3.2 Structured Data#

Estimated time to complete this notebook: 15 minutes

3.2.1 Structured data#

CSV files can only model data where each record has several fields, and each field is a simple datatype, a string or number.

We often want to store data which is more complicated than this, with nested structures of lists and dictionaries. Structured data formats like JSON, YAML, and XML are designed for this.

3.2.2 JSON#

JSON is a very common open-standard data format that is used to store structured data in a human-readable way.

This allows us to represent data which is combinations of lists and dictionaries as a text file which looks a bit like a Javascript (or Python) data literal.

import json

Any nested group of dictionaries and lists can be saved:

Saving and loading data is really easy.

To save a dictionary as a json file:

example_dictionary = {"somekey": ["a list", "with values", "for json"]}

with open("myfile.json", "w") as f:
    json.dump(example_dictionary, f)

And read in the data back in from the file

with open("myfile.json", "r") as f:
    my_json_data = json.load(f)
{'somekey': ['a list', 'with values', 'for json']}
['a list', 'with values', 'for json']

This is a very nice solution for loading and saving Python data structures.

It’s a very common way of transferring data on the internet, and of saving datasets to disk.

There’s good support in most languages, so it’s a nice inter-language file interchange format.

3.2.3 YAML#

YAML is a very similar data format to JSON, with some nice additions:

  • You don’t need to quote strings if they don’t have funny characters in

  • You can have comment lines, beginning with a #

  • You can write dictionaries without the curly brackets: it just notices the colons.

  • You can write lists like this:

%%writefile myfile.yaml
    - a list # Look, this is a list
    - with values
    - for yaml
Overwriting myfile.yaml
import yaml  # This may need installed as pyyaml
with open("myfile.yaml") as myfile:
    my_yaml_data = yaml.safe_load(myfile)
{'somekey': ['a list', 'with values', 'for yaml']}

Supplementary Materials: yaml.safe_load is preferred over yaml.load to avoid executing arbitrary code in untrusted files.

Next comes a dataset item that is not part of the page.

{"formula": "tetragonal tin monoxide", "xc": "r2SCAN+rVV10", "lowest optical phonon frequency at Γ (imaginary shown as negative) [cm⁻¹]": 117.4}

See here for details.

YAML is a popular format for ad-hoc data files, but the library doesn’t ship with default Python (though it is part of Anaconda and Canopy), so some people still prefer JSON for its universality.

Because YAML gives the option of serialising a list either as newlines with dashes, or with square brackets, you can control this choice:

print(yaml.safe_dump(my_yaml_data, default_flow_style=True))
{somekey: [a list, with values, for yaml]}
print(yaml.safe_dump(my_yaml_data, default_flow_style=False))
- a list
- with values
- for yaml

default_flow_style=False uses a “block style” (rather than an “inline” or “flow style”) to delineate data structures. See the YAML docs for more details.

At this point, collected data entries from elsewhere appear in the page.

DFT results

* In$_{3}$Ga$_{5}$Te$_{2}$Se$_{2}$S$_{4}$ (P3m1, No. 156): PBE+D3(BJ) (remark: doubtful: the cell and its end members may not have kept one structure) energy of mixing from In4TeSeS2 and Ga4TeSeS2 in the P3m1 structure 27.59 meV/atom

Simulation summary

LiCNi3 (Pm-3m) (on the lattice of MgCNi3) was studied in r²SCAN+rVV10, where its net magnetization equals 0.18 μ_B/atom.
Within MACE-MPA-0 (machine-learned potential), ordered In0.25Ga0.5Al0.25Sb (R3m, no. 160) (-3% uniaxial strain along [11-20], other dimensions held) is found to have an E_strain of 7.621 meV atom⁻¹ and a σ_uniaxial (tensile > 0) of -2.649 GPa.
Within PBE+D3(BJ), AgGaSeTe (R3m) (on the lattice of InGaSeTe) is found to have a N(E) within ~0.2 eV of E_F of 0.809 states/eV per atom and an average Fermi velocity of 3.681 10⁵ m/s.
ordered In0.5Al0.5Sb (P-4m2, no. 115) (+2% biaxial strain in the (110) plane) was studied in revPBE, where its m_h* (harmonic average over directions) equals 0.064 m_0.
Within PBEsol, LiYInP2 (Pmmm, no. 47) (on the lattice of LiYAgP2) is found to have an average nearest-neighbor distance of 2.490 angstrom and an average nearest-neighbor distance at the 8-coordinate In site of 2.662 angstrom.
Within PBE, La2FeAlO6 (R-3) (-1.5% biaxial strain in the (0001) plane) (remark: not the ground state) is found to have an out-of-plane strain normal to (0001) of 0.991 %.
Ni3PtSi4 (Pm) (+6.75% shear strain between [100] and [010]) was studied in PBE, where its average nearest-neighbor distance equals 2.305 angstrom, its shortest Si nearest-neighbour distance equals 2.260 angstrom and its d_max from Si to its first coordination shell equals 2.840 angstrom.
Ga5Al2P2As5 (R3m, no. 160) (+1.5% uniaxial strain along [1-100]) was studied in PBE, where its calculated energy gap equals 0.55 eV.
In the lab, Ti2N (I41/amd) shows a volume of 12.58 Å³/atom (diffraction). δ′-dititanium nitride was studied in PBE, where its cell volume per atom equals 12.8 Å3/atom.
Within SevenNet-l3i5 (machine-learned potential), Ba3HfPb2O9 (P4/mmm, no. 123) is found to have an incompressibility of 118 GPa.
Within PBE+U, SrCrGe3O9 (Cc, no. 9) is found to have a maximum spin magnetic moment on a single atom of 2.110 μ_B.
Experimentally, unstrained MgF2 (P42/mnm) has a shear modulus of 54.5 GPa (polycrystal), a Young's modulus of 110 GPa and a C13 of 62 GPa (single crystal). Experimentally, unstrained MgF2 (sellaite, P42/mnm) has a C12 of 89.5 GPa (single crystal). Experimentally, unstrained MgF2 (tetragonal, P42/mnm) has a C11 of 137 GPa (single crystal, 298 K). Within PBEsol, rutile MgF2 (P42/mnm) (on the lattice of CoF2) is found to have a Voigt–Reuss–Hill shear modulus of 48.54 GPa, a Hill-averaged Young's modulus of 122.5 GPa, a C11 of 121.0 GPa, a C12 of 76.34 GPa and a C13 of 52.43 GPa.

In addition to saving a yaml file via cell magics, they can also be written:

with open("myotherfile.yml", "w") as f:
    yaml.safe_dump(my_yaml_data, f, default_flow_style=False)

3.2.4 JSON to YAML#

And of course the JSON formatted data can be written as a yaml file, and vice versa. Here we are taking the data we read in for the JSON example and saving it as a yaml file.

with open("json_to_yaml.yaml", "w") as f:
    yaml.safe_dump(my_json_data, f, default_flow_style=False)

You can compare the original json file to the json-data-saved-as-yaml either when loaded….

# The original json file
with open("myfile.json", "r") as f:
    mydataasstring = f.read()
{'somekey': ['a list', 'with values', 'for json']}
# The data from the json file saved as a yaml then read in
with open("json_to_yaml.yaml") as f:
    my_json_yaml_data = yaml.safe_load(f)
{'somekey': ['a list', 'with values', 'for json']}

To how they appear in their respective file formats

#%%cmd (windows)
cat 'myfile.json' # The original json file
{"somekey": ["a list", "with values", "for json"]}
#%%cmd (windows)
cat 'json_to_yaml.yaml' # The data from the json file saved as a yaml
- a list
- with values
- for json

3.2.5 XML#

Supplementary material: XML is another popular choice when saving nested data structures. It’s very careful, but verbose. If your field uses XML data, you’ll need to learn a python XML parser (there are a few), and about how XML works.